Mon Sep 19 00:12:04 UTC 2016

On 16/09/16 6:37 PM, Tobias Dammers wrote:
> Another factor in favor of YAML is that it is a superset of JSON,

Here is a simple string in JSON:

"Where's the Golden Fleece?"

Here is the same string in YAML:

--- Where's the Golden Fleece?
...

Superset?  I understand "language X is a superset of language Y"
to mean that if I have a document in language Y it can be correctly
processed by a language X processor.

If you mean that any data value that can be represented in JSON
can be represented (differently!) in YAML, fine, but that's not
the same thing.  There are many textual formats that generalise
JSON.  Heck, even GNUSTEP Property List format does *that*.
(And no, I do not recommend adopting that for anything.)

For that matter, any JSON document can be transcoded with no
loss of structural information into XML and vice versa.  That
doesn't mean that JSON is a superset of XML!

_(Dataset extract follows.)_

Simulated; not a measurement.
{"formula": "CaPd3Ga5", "space_group": "Cmcm", "property": "electric field gradients and quadrupole couplings", "method": {"name": "r²SCAN", "program": "our DFT code", "known_error": "In our tests on 74 crystals, 83 quadrupole couplings of various elements lay typically 10% from the measured ones, and within 25% four times in five, though small ones can be far off."}, "notes": ["The gradients are for atoms at rest. Vzz is the tensor's principal value of largest size. A coupling is the size of eQVzz/h, for the isotope's tabulated quadrupole moment Q (Stone, IAEA, INDC(NDS)-0833, 2021). A site's number counts its element's sites in the structure's order."], "caution": "Some of these results are doubtful; see the notes after them.", "structure": {"cell": {"a": 4.014, "b": 12.858, "c": 12.742}, "sites": [["Ca", "4c", 0, 0.1483, 0.25], ["Pd", "4c", 0, 0.8484, 0.25], ["Pd", "8f", 0, 0.3958, 0.5516], ["Ga", "4a", 0, 0, 0], ["Ga", "8f", 0, 0.2037, 0.5578], ["Ga", "8f", 0, 0.4302, 0.1511]], "relaxed_in": "r²SCAN", "starting_structure": "a guess, made by putting other elements into a known structure and scaling its cell"}, "values": {"sites": {"Ca": {"Vzz_1e21_V_per_m2": 1.44, "asymmetry": 0.48, "isotope": "43Ca", "quadrupole_coupling_size_MHz": 1.42, "highest_NQR_line_MHz": 0.297}, "Pd1": {"Vzz_1e21_V_per_m2": 6.45, "asymmetry": 0.95, "isotope": "105Pd", "quadrupole_coupling_size_MHz": 103, "highest_NQR_line_MHz": 27.5}, "Pd2": {"Vzz_1e21_V_per_m2": -3.98, "asymmetry": 0.36, "isotope": "105Pd", "quadrupole_coupling_size_MHz": 63.6, "highest_NQR_line_MHz": 18.6}, "Ga1": {"Vzz_1e21_V_per_m2": 13.3, "asymmetry": 0.17, "Vzz_axis": "at 89° to its shortest bond (to Pd)", "isotope": "69Ga", "quadrupole_coupling_size_MHz": 55.1, "highest_NQR_line_MHz": 27.7}, "Ga2": {"Vzz_1e21_V_per_m2": 5.28, "asymmetry": 0.81, "Vzz_axis": "along a", "isotope": "69Ga", "quadrupole_coupling_size_MHz": 21.8, "highest_NQR_line_MHz": 12.0}, "Ga3": {"Vzz_1e21_V_per_m2": -5.69, "asymmetry": 0.41, "Vzz_axis": "at 41° to its shortest bond (to Ga)", "isotope": "69Ga", "quadrupole_coupling_size_MHz": 23.5, "highest_NQR_line_MHz": 12.1}}}, "ground_state": {"method": "r²SCAN", "program": "our DFT code", "energy_above_hull_meV_per_atom": 108, "magnetic_order": "none"}, "notes_on_the_results": {"notes": ["By Löwdin's projections, Ga1's p orbital along the axis of Vzz holds 0.54 electrons, and the two across it 0.79 each on average; Ga2's p orbital along the axis of Vzz holds 0.65 electrons, and the two across it 0.79 each on average; Ga3's p orbital along the axis of Vzz holds 0.82 electrons, and the two across it 0.70 each on average. These counts move charge from anions to cations, so they compare only between sites with like neighbours, and to about 0.03 electron. In our tests such counts followed large changes of a gradient, but not always those of about 10%.", "The gradient at Pd1 and Pd2 is what is left of large parts that cancel. In our repeats of gradients over 0.3 × 10²¹ V/m² that passed our other checks, our DFT code's and VASP's sizes differed by over a quarter at 3 of 36 sites of Pd and 12 of 55 of Pt.", "At Ca, Pd1 and Pd2, a coarser mesh of k-points may change the gradient by up to a quarter, or by 0.04 × 10²¹ V/m² where it is small.", "Where the asymmetry is near 1, Vzz's sign and axis say little."]}, "run_times": {"this_property": ["Our DFT code, r²SCAN single point with electric field gradients, 2 runs (18 atoms): 37 s (288 k-points) and 47 s (640 k-points) on 16 vCPUs (Intel Xeon).", "Our DFT code, r²SCAN single point (18 atoms, 288 k-points): 57 s on 16 vCPUs (Intel Xeon).", "Together these used 38 vCPU-minutes."]}}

Familiarity with JSON semantics and syntax did not help me AT ALL
when faced with YAML.

Here's another meta-format worthy of consideration.
A *package* is a collection of resources with relationships
between them and relationships linking them to other things
like authors (think Dublin Core).
Is there a standard (genuinely standard) notation specifically
for describing resources and their relationships, with quite a
few tools for not just reading it and writing it but actually
reasoning with it?

Why yes.  It's called RDF.
http://www.w3.org/TR/2004/REC-rdf-concepts-20040210/
   The design of RDF is intended to meet the following goals:

   * having a simple data model
   * having formal semantics and provable inference
   * using an extensible URI-based vocabulary
   * using an XML-based syntax
   * supporting use of XML schema datatypes
   * allowing anyone to make statements about any resource

There is a human-friendly syntax interconvertible with the XML
one, Turtle.
http://www.w3.org/TR/turtle/

Now RDF (whether XML or Turtle) is *not* designed for presenting
single data values.  But that's not really what a package format
wants to do anyway.

Am I seriously recommending RDF (or possibly OWL-DL) as a good
way to describe packages?  I am certainly serious that it should
be CONSIDERED.  And I'm particularly serious about that for two
reasons.

(1) JSON, XML, TOML, and YAML are all about serialising *data values*.
     That's all they do.  Anything beyond that is up to you.
     RDF and OWL are all about describing *relationships* between
     *resources*.  It's worth considering carefully what you want to
     say in a package file format.  If you want to describe
     *relationships*, then something that deals with data values may
     not be the right *kind* of "language".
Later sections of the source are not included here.